I recently visited a photographic exhibition on China's 50 golden years of Communism celebration. But through Fritz Hoffmann's photographs, and one has to wonder what the authorities now mean by their catch-all term, "socialism with Chinese characteristics".

Shanghai was the city of firsts for China: the first electric trams, the first stock market, the first night clubs, the first movie industry. It was also the city of superlatives, possessing the tallest buildings, the most banks, the cleverest entrepreneurs, the best products, the freest press, the fullest cultural life, the fiercest gangsters, and the grandest gambling dens.

Its women, clad in body-hugging "qipao" (Chinese costume), were the country's most stylish, and its prostitutes the most numerous. Shanghai grew into China's leading commercial, financial, industrial, and cultural center, thanks to its strategic location, the know-how of its occupiers, and the resourcefulness of its Chinese inhabitants, many of whom had migrated to Shanghai from the provinces. To the world, Shanghai became known as the Paris of the East, and the greatest city in Asia. To traditional Chinese in the interior, it was a den of iniquity bereft of Chinese virtues. To the Shanghainese and their more open-minded compatriots, it was the definition of Chinese modernity.

Before I left for Shanghai, I recall trying to convince families and friends it will be nostalgic to live and work.
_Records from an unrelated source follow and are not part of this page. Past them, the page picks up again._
Within rev-vdW-DF2, As2SiMoO8 [Pm] is found to have a mean distance from the Mo site to its 4 nearest neighbours of 1.777 Å.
DFT results

compound	system	method	height of Pd above the clean surface's top atoms [Å]	displacement of Pd from the lattice site [Å]	distance from Pd to the nearest Si [Å]	distance from Pd to the nearest Ni [Å]	Bader charge of Pd [e]	largest displacement of a host atom [Å]
Pd in place of one Ni atom 0.5 Å below the Ni/Si-terminated NiSi(111) surface	axes b < a < c	rev-vdW-DF2	-0.35	0.19	2.41	2.68	-0.69	0.27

Simulation summary

Ba2RhTaO6 [Fm-3m] was studied in DFT (r2SCAN), where its elastic shear modulus equals 103 GPa and its elastic modulus (E) equals 259 GPa.
Within r2SCAN+rVV10, RuTeS [P2_13] is found to have an E_form of -0.5 eV/atom.
Pr2SiO4Te [Pbcm] was studied in G0W0@r2SCAN, before the exciton (remark: 4f levels left out), where its calculated Eg (G0W0, no excitonic correction) equals 3.69 eV.
Within DFT (r2SCAN), the (10-11) surface of Ba2BiTaO6 [R-3] is found to have a surface energy per unit area of 0.7 J/m².
ReO3-type uranium trioxide was studied in r2SCANh, where its average volume per atom equals 18 Å3/atom. In experiments on it, the volume is 18.06 Å³/atom (diffraction).
Within DFT (r2SCAN), the (11-20) surface plane of W2Be3Si [P6_3/mmc] is found to have a workfunction of 4.9 eV.
Within DFT (r2SCAN), PmCo2Si2 [I4/mmm] is found to have an average volume per atom of 15 Å3/atom.
Within DFT (r2SCAN), Ag2CuPO4 [P1] is found to have a smallest principal value of the conduction-band effective mass tensor of 0.49 m_e, an electron effective mass in the heaviest direction of 2.06 m_e, a vertical energy gap from the conduction band edge to the next band up of 3.94 eV, a minimum CB to CB+1 separation ΔE_min around the CBM of 3.56 eV, a magnitude of the exchange splitting of the conduction band edge of 0.00 eV and a mh* along the lightest direction of 1.83 m_e.
NaTi2Cl6 [C2/m] was studied in r2SCAN+U, where its E_form equals -1.9 eV/atom.
NaLiBiSbSe4 [P2/m] was studied in r2SCAN+rVV10, where its E_form equals -0.8 eV/atom.
Ag23CdCAs7S32 [P1] was studied in r2SCANh, where its E_form equals -0.2 eV/atom.
Within r2SCAN+rVV10, a neutral vacant Cd site in MgHg2CdTe4 [I-42m] (at the Cd-rich extreme) is found to have a defect formation energy of 2.5 eV.
Within DFT (r2SCAN), the (100) surface plane of BeB10C4 [C2] is found to have a surface energy per unit area of 2.4 J/m².
Zr7PtB8N2 [P-6m2] was studied in DFT (r2SCAN), where its compression modulus equals 232 GPa.
Pt8Ag [P-31m] was studied in DFT (r2SCAN), where its E_form equals 0.0 eV/atom.
potassium triniobate [P2_1/m] was studied in hybrid DFT (HSE06), where its calculated smallest direct gap equals 4.28 eV, its calculated energy gap including spin-orbit interaction equals 3.95 eV, its ρ equals 4.09 g/cm^3 and its energy relative to the most stable decomposition products equals 27 meV per atom. Measurements on KNb3O8 (Cmcm) find an optical gap of 3.06 eV (solid-state synthesis, photocatalyst powder).
Ca3AuAl3Ge2 [P-62m] was studied in r2SCAN+rVV10, where its average volume per atom equals 20 Å3/atom.
Al2Si34C35O [Amm2] was studied in HSEsol, where its calculated bandgap energy equals 2.0 eV.
Within r2SCAN+rVV10, TiGeSe3 [Fddd] is found to have a ρ of 5.14 g/cm^3, an energy relative to the most stable decomposition products of 40 meV per atom and an E_coh of 4.26 eV/atom.
Within hybrid DFT (HSE06), brucite magnesium hydroxide is found to have a calculated smallest direct gap of 6.45 eV.
The (111) surface plane of Nb2Co3Rh3 [Im-3m] was studied in DFT (r2SCAN), where its workfunction equals 4.8 eV.
ZrTc4Ge2 [C2/m] was studied in DFT (r2SCAN), where its E_form equals -0.2 eV/atom.
thallium(I) orthovanadate [Imm2] was studied in hybrid DFT (HSE06), where its calculated smallest direct gap equals 3.43 eV and its calculated energy gap including spin-orbit interaction equals 3.01 eV.
Within DFT (r2SCAN), Y4Ir3 [I-43d] is found to have a compression modulus of 101 GPa.
Y7V8O24 [P1] was studied in DFT (r2SCAN), where its calculated bandgap energy equals 0.2 eV.
Within DFT (r2SCAN), ZrNbSi [I4/mmm] is found to have an elastic shear modulus of 65 GPa.
Sr3GeO5 [P4/ncc] was studied in r2SCAN+rVV10, where its compression modulus equals 60 GPa.
The (102) surface plane of Hg3BeS4 [I-42m] was studied in DFT (r2SCAN), where its surface energy per unit area equals 0.3 J/m².
V6NiGe [Pm-3] was studied in DFT-PBEsol, where its elastic shear modulus equals 93 GPa and its elastic modulus (E) equals 243 GPa.
Within r2SCAN+rVV10, gallium(III) sulfide [Cmc2_1] is found to have an E_form of -0.8 eV/atom. Experimentally, Ga2S3 (Cc) has a formation enthalpy of -516 kJ/mol (298 K, thermochemical tables).
Mg2Pt13Ag5 [C2/m] was studied in DFT (r2SCAN), where its E_form equals -0.3 eV/atom.
epsilon1-Cu3Ge [Pmmn] was studied in OFR2, where its average volume per atom equals 12 Å3/atom.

Inevitably their chin would sink into their neck, their nose would crinkle up on one side and they would ask: "Why?" Their incredulity was based mostly on vague impressions of a Chinese communist country and of students being run over by government tanks in Beijing in 1989. They obviously thought I was completely out of my mind and absolutely crazy to leave the tree-lined streets, sun and sea breezed dwellings and modern comforts of the city, in exchange for that.